- [Instructions for the task]
Decide whether each statement below agrees with the passage on memoir, answering yes or no and quoting the words of the passage that settle it.
1. A memoir must pass on life lessons.
2. Hale's course in the book includes building a house in Boston's slums.
3. Hale's children and family have no part in her story.

(Source passage Opens)

Memoir is a tricky form.  It is all too easy to omit that which may offend one’s fellows or place the writer in a inglorious light.  Yet, it is also just as easy to end up with an exercise in vanity.  Achieving the perfect balance between these two potentials is the challenge of any writer attempting this form.  In addition, sharing one’s personal life and thoughts with those they will never meet requires an ability to attach some significance to that life.  Despite the dangers involved, some of the best writing out there is that of the memoir.  When an author achieves the precise tone for their work and evokes a nod of recognition from the reader is when memoir is its most effective.  There doesn’t need to be any life lessons shared or pearls of wisdom handed down, just a sense by the reader that the life they are reading is a life that is appreciated by the person writing it down.

Kendall Hale’s newly published memoir Radical Passions is such a life.  The story she tells is that of a North American woman energized by a combination of liberal middle-class US values, her situation as a woman in the US, and a certain naiveté.  The course of the book takes the reader on a journey shared in various ways by many of Hale’s peers.  She goes from 1960s antiwar militancy to Marxism-Leninism and playing in a women’s band to building a house in Boston’s slums to helping the Sandinista revolution and then back to a middle class life accentuated by experimentation with various New Age modalities and genuine massage and healing techniques.  Neither vainglorious or self-deprecating, Hale’s story is told with a precision for historical and physical detail and a remarkable sense of description.  Her loves and fears and her children and her family are all part of the story, but not the story itself.

(Source passage Closes)
(Data provided Opens)

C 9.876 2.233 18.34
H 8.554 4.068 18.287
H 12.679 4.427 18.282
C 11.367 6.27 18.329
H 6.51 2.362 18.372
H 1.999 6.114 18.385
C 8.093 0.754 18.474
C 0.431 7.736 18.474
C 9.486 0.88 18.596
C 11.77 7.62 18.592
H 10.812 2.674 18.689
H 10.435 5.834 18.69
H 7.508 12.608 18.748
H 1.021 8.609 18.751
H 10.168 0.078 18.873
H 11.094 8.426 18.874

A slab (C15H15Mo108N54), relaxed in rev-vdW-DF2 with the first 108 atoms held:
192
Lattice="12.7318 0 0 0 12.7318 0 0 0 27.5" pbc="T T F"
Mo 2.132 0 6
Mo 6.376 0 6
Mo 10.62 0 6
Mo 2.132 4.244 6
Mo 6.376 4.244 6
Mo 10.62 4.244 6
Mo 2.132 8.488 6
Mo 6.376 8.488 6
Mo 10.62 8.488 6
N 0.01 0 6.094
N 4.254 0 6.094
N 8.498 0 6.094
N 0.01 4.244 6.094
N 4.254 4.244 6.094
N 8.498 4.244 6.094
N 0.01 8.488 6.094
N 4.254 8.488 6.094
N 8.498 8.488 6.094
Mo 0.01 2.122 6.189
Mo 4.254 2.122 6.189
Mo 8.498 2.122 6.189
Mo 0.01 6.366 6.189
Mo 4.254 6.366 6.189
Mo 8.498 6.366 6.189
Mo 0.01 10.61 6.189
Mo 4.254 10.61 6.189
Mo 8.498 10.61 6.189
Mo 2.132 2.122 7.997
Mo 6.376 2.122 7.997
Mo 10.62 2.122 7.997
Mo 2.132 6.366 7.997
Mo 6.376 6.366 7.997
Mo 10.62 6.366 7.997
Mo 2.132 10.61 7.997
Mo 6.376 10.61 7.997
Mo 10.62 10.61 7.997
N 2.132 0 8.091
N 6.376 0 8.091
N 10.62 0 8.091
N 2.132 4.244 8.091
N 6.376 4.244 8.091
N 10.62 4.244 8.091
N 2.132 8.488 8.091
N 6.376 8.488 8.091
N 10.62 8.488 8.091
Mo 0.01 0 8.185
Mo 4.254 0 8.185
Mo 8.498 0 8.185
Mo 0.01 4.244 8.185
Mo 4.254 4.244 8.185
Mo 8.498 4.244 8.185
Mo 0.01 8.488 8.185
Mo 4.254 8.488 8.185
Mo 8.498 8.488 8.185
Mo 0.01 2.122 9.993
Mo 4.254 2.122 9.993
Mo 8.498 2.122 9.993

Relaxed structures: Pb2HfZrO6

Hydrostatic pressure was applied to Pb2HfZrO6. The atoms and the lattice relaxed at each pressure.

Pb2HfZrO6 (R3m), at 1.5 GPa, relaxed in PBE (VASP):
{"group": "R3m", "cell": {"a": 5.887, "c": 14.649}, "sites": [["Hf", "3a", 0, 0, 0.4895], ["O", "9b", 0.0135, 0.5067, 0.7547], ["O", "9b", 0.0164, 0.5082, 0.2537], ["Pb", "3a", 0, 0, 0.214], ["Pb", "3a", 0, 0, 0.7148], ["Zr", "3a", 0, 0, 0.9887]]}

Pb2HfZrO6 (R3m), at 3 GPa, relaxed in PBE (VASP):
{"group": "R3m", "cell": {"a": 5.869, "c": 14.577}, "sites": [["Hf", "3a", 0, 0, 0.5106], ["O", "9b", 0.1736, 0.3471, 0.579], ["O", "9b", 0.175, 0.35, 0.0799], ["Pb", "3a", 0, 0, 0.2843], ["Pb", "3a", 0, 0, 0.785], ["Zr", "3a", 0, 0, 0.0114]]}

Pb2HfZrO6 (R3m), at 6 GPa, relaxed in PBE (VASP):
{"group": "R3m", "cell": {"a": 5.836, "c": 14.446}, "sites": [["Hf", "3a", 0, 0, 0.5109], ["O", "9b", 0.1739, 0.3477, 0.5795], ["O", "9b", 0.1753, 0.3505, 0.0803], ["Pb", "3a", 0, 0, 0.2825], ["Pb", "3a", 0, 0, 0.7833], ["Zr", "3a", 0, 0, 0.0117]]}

(Data provided Closes)
(Data provided Opens)

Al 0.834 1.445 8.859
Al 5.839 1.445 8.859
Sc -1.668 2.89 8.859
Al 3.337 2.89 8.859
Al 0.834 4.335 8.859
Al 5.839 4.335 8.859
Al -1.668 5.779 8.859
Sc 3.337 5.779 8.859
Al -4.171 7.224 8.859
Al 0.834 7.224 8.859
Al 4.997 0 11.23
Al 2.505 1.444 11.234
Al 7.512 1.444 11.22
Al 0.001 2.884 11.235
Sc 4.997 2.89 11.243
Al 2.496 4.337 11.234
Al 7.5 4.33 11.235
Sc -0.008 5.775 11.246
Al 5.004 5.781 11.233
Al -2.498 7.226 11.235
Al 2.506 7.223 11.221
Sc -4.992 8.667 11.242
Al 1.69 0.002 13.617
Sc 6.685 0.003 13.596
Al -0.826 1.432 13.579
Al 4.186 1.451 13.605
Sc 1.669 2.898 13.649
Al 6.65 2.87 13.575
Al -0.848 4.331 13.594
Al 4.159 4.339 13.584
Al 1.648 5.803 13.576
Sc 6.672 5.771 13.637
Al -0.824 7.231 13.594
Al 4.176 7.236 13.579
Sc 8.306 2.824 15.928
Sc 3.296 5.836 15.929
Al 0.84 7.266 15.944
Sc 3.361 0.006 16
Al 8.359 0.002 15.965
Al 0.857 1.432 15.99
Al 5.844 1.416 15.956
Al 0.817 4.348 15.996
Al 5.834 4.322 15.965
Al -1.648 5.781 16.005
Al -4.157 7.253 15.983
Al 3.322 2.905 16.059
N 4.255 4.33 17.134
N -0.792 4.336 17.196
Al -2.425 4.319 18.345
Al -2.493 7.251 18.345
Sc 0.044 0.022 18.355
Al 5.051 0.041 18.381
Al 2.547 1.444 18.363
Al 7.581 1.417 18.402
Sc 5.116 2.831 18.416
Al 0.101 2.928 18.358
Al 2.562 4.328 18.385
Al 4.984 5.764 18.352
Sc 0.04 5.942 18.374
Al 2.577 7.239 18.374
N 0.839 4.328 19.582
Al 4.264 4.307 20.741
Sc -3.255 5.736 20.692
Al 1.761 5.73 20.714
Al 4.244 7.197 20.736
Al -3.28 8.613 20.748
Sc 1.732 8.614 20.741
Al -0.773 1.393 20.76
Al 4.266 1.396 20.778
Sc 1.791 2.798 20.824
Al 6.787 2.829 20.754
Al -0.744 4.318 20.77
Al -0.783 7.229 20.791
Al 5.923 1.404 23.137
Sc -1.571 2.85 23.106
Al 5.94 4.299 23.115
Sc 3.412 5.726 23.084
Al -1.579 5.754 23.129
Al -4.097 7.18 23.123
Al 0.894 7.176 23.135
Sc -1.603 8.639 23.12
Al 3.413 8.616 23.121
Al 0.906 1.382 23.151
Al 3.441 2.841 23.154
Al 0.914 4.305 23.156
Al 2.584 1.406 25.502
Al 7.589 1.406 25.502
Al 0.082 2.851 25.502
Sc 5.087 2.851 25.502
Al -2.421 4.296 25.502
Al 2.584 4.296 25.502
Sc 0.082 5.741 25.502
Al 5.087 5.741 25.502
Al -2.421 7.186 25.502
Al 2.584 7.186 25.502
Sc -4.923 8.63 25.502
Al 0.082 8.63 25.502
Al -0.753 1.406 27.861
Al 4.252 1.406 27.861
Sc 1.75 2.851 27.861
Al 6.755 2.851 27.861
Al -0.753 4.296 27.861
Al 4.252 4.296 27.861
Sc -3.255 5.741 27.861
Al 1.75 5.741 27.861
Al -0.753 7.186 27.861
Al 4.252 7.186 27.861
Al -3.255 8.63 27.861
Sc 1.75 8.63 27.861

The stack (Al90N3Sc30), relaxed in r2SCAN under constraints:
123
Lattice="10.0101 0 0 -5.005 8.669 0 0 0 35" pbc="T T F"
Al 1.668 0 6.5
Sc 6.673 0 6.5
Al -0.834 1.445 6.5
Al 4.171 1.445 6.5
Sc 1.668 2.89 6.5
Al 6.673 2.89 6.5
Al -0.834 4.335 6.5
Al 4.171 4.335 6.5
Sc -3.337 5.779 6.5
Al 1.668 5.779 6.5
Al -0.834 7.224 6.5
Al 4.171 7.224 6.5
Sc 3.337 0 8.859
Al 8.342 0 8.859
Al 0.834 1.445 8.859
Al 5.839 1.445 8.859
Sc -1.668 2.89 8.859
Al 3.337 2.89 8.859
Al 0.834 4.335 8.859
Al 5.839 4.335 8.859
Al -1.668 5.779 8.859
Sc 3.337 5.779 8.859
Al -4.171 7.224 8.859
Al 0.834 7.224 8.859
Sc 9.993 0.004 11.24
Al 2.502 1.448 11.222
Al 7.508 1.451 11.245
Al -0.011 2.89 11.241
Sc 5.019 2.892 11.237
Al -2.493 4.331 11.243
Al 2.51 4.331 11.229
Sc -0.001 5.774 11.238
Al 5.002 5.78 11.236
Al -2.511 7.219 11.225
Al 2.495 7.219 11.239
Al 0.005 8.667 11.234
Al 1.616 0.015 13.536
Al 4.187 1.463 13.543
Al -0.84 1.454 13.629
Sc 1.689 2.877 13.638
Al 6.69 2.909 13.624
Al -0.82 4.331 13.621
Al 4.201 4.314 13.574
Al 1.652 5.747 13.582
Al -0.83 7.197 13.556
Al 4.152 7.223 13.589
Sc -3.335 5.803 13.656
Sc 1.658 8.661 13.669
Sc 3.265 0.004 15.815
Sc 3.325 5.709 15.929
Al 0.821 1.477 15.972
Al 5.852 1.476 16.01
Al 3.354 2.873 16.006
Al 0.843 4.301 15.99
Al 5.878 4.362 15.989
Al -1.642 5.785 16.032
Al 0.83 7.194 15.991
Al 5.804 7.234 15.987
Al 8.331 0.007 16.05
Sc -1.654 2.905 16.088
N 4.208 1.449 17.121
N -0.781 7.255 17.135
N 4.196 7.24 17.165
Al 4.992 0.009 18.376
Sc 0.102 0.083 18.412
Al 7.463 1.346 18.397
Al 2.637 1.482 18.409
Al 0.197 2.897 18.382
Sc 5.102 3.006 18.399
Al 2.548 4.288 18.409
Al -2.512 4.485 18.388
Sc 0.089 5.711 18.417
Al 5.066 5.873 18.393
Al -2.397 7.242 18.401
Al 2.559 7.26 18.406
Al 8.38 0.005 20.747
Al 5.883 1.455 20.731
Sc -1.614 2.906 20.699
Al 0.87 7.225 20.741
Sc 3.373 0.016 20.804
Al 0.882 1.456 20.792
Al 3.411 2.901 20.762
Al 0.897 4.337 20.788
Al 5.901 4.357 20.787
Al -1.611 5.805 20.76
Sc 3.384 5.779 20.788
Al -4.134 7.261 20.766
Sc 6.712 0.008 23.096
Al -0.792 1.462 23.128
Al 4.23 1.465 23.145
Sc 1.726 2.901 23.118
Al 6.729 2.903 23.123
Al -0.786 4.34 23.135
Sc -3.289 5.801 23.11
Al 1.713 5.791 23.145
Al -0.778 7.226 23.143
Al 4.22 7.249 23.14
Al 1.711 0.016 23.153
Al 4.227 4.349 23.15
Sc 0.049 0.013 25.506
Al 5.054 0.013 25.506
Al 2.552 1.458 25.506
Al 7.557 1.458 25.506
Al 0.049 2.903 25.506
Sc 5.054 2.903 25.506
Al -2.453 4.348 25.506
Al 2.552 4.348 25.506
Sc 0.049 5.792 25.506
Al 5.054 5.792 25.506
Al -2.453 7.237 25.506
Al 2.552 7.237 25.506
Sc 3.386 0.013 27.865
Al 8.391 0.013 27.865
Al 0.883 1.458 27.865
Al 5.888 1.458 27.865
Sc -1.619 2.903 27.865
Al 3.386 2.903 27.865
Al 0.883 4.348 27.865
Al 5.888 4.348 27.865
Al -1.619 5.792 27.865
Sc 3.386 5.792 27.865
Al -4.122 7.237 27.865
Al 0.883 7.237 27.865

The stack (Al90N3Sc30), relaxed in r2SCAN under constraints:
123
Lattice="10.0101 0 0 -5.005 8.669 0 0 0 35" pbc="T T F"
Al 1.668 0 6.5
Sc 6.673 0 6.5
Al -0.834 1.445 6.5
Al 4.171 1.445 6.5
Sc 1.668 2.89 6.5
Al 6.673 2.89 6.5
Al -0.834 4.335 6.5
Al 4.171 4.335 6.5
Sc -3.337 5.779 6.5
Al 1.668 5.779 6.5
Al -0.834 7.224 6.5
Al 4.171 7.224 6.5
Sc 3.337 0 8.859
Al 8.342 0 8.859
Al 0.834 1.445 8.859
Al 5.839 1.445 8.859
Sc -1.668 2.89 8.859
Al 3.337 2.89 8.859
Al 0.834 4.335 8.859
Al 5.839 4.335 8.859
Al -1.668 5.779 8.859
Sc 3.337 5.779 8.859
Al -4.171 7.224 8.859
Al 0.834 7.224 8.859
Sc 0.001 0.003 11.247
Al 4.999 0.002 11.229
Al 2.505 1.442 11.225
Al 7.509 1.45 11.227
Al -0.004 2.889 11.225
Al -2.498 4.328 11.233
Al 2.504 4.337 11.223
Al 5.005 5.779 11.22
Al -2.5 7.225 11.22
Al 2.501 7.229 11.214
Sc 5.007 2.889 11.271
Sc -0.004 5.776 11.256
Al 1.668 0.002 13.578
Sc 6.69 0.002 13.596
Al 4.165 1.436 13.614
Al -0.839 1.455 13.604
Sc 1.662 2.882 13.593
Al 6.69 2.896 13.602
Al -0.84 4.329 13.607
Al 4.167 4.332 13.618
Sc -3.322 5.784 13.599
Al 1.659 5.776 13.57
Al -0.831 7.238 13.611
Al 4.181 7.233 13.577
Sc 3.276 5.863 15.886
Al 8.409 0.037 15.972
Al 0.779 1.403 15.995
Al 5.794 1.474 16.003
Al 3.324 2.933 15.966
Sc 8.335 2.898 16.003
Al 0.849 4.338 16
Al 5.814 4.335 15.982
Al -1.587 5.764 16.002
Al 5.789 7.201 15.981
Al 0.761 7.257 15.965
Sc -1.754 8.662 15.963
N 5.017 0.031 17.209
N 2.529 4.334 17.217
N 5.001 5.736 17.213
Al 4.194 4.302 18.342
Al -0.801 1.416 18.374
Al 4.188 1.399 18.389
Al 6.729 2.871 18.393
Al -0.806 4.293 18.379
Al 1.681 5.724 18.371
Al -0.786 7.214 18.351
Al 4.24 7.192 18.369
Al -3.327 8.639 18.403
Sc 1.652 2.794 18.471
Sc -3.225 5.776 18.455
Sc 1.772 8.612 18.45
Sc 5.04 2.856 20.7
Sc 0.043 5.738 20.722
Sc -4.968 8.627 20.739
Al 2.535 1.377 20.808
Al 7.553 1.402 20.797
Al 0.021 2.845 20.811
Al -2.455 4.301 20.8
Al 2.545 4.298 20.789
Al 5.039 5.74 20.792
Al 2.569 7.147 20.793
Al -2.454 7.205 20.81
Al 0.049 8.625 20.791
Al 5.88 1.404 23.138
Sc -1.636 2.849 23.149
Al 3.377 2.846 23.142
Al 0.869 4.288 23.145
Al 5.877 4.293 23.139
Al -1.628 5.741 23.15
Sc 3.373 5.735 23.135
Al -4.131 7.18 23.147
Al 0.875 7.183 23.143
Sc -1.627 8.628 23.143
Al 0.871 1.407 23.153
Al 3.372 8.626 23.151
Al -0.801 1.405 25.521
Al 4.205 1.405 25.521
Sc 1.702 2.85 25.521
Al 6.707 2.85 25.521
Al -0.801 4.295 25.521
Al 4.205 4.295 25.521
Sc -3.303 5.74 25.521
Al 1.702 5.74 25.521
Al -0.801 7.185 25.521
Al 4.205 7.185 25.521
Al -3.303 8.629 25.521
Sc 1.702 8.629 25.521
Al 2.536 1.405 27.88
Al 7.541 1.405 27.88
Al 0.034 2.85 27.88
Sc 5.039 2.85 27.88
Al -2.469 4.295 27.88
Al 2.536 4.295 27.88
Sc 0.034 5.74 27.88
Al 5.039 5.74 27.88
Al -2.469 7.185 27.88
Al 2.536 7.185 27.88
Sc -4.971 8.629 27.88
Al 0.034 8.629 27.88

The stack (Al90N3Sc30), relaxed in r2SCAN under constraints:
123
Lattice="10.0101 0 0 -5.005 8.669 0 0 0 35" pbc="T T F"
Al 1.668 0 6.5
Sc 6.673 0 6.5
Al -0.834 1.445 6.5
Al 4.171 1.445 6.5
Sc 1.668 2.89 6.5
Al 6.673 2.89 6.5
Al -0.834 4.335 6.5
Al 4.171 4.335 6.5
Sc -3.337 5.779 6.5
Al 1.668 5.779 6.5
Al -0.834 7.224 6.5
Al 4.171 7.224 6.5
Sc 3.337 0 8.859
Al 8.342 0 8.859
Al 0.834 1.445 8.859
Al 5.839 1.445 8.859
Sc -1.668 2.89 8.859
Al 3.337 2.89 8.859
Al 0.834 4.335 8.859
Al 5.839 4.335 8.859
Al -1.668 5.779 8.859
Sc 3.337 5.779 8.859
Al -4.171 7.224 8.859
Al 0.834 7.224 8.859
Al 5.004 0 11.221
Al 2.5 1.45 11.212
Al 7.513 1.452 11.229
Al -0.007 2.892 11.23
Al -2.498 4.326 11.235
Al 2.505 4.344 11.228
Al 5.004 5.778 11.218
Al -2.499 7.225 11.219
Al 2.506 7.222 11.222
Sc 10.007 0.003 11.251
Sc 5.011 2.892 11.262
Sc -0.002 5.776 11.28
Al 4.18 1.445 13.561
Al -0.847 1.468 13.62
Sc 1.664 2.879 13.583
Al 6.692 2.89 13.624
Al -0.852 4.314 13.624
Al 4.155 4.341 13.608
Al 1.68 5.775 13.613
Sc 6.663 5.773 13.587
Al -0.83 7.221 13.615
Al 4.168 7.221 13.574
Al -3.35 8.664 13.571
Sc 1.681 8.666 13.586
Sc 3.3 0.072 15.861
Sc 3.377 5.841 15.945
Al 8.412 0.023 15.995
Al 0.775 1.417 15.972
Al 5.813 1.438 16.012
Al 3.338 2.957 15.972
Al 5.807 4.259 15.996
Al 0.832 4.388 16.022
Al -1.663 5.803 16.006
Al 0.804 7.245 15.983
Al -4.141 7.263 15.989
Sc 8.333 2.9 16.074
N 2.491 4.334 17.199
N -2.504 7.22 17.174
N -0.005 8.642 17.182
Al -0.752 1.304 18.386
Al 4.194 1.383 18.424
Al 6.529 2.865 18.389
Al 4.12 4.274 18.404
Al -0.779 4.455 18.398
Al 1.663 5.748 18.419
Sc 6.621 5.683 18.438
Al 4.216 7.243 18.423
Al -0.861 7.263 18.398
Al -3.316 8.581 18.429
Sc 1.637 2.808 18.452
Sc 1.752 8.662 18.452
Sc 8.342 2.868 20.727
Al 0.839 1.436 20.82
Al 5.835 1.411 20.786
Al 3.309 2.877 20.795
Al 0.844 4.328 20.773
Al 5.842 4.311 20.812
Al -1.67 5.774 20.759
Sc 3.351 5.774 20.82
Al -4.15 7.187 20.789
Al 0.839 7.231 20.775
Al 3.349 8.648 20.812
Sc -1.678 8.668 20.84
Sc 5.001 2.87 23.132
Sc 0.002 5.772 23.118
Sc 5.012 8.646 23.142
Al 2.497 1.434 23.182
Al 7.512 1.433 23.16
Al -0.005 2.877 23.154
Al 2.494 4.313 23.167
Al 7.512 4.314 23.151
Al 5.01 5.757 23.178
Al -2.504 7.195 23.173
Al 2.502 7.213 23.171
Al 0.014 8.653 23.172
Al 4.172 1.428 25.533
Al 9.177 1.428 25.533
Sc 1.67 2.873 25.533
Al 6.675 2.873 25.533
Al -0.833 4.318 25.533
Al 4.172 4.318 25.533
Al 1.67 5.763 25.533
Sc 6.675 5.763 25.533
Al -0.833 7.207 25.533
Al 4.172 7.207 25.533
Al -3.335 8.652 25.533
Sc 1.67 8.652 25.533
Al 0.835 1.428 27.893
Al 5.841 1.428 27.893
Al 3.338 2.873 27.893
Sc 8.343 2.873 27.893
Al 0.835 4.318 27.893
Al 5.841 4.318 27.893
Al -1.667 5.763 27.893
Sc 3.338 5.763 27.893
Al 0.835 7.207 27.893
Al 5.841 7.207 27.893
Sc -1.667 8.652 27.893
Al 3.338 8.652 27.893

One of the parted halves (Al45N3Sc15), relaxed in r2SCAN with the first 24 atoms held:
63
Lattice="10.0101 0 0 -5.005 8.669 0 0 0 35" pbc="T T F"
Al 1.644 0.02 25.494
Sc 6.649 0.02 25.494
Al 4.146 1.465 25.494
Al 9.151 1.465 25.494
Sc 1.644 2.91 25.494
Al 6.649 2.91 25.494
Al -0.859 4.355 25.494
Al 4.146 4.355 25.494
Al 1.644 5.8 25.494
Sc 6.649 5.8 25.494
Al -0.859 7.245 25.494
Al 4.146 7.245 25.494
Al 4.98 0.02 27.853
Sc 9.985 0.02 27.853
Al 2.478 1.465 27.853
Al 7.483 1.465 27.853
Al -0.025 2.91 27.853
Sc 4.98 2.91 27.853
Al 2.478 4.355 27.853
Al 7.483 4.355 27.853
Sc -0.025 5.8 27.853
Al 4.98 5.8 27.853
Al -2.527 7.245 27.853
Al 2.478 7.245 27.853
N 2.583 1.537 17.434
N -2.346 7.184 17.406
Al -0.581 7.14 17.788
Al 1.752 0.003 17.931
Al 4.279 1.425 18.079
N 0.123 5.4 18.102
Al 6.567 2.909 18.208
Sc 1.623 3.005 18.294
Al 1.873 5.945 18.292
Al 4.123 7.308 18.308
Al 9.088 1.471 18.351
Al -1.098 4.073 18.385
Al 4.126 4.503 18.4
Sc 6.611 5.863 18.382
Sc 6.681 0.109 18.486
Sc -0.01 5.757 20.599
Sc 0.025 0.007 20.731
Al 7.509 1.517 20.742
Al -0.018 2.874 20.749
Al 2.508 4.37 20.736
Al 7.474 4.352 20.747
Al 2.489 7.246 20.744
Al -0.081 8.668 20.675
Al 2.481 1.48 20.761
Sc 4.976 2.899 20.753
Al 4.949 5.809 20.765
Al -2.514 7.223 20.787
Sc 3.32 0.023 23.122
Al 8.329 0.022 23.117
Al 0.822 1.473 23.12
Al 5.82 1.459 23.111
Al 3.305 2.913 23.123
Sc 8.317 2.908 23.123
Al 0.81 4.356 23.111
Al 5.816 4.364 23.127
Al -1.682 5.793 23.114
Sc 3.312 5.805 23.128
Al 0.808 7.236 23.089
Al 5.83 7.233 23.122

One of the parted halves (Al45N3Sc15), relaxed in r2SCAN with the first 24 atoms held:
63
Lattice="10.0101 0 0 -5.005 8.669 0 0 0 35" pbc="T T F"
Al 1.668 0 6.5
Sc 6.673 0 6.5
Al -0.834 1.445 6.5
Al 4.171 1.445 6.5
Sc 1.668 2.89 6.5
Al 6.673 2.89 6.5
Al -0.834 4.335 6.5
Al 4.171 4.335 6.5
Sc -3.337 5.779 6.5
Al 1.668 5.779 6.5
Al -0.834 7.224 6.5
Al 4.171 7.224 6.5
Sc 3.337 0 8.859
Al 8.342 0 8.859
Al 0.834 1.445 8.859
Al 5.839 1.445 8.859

(Data provided Closes)

- [Task response]
1. No: "There doesn’t need to be any life lessons shared"
2. Yes: "building a house in Boston’s slums"
3. No: "her children and her family are all part of the story"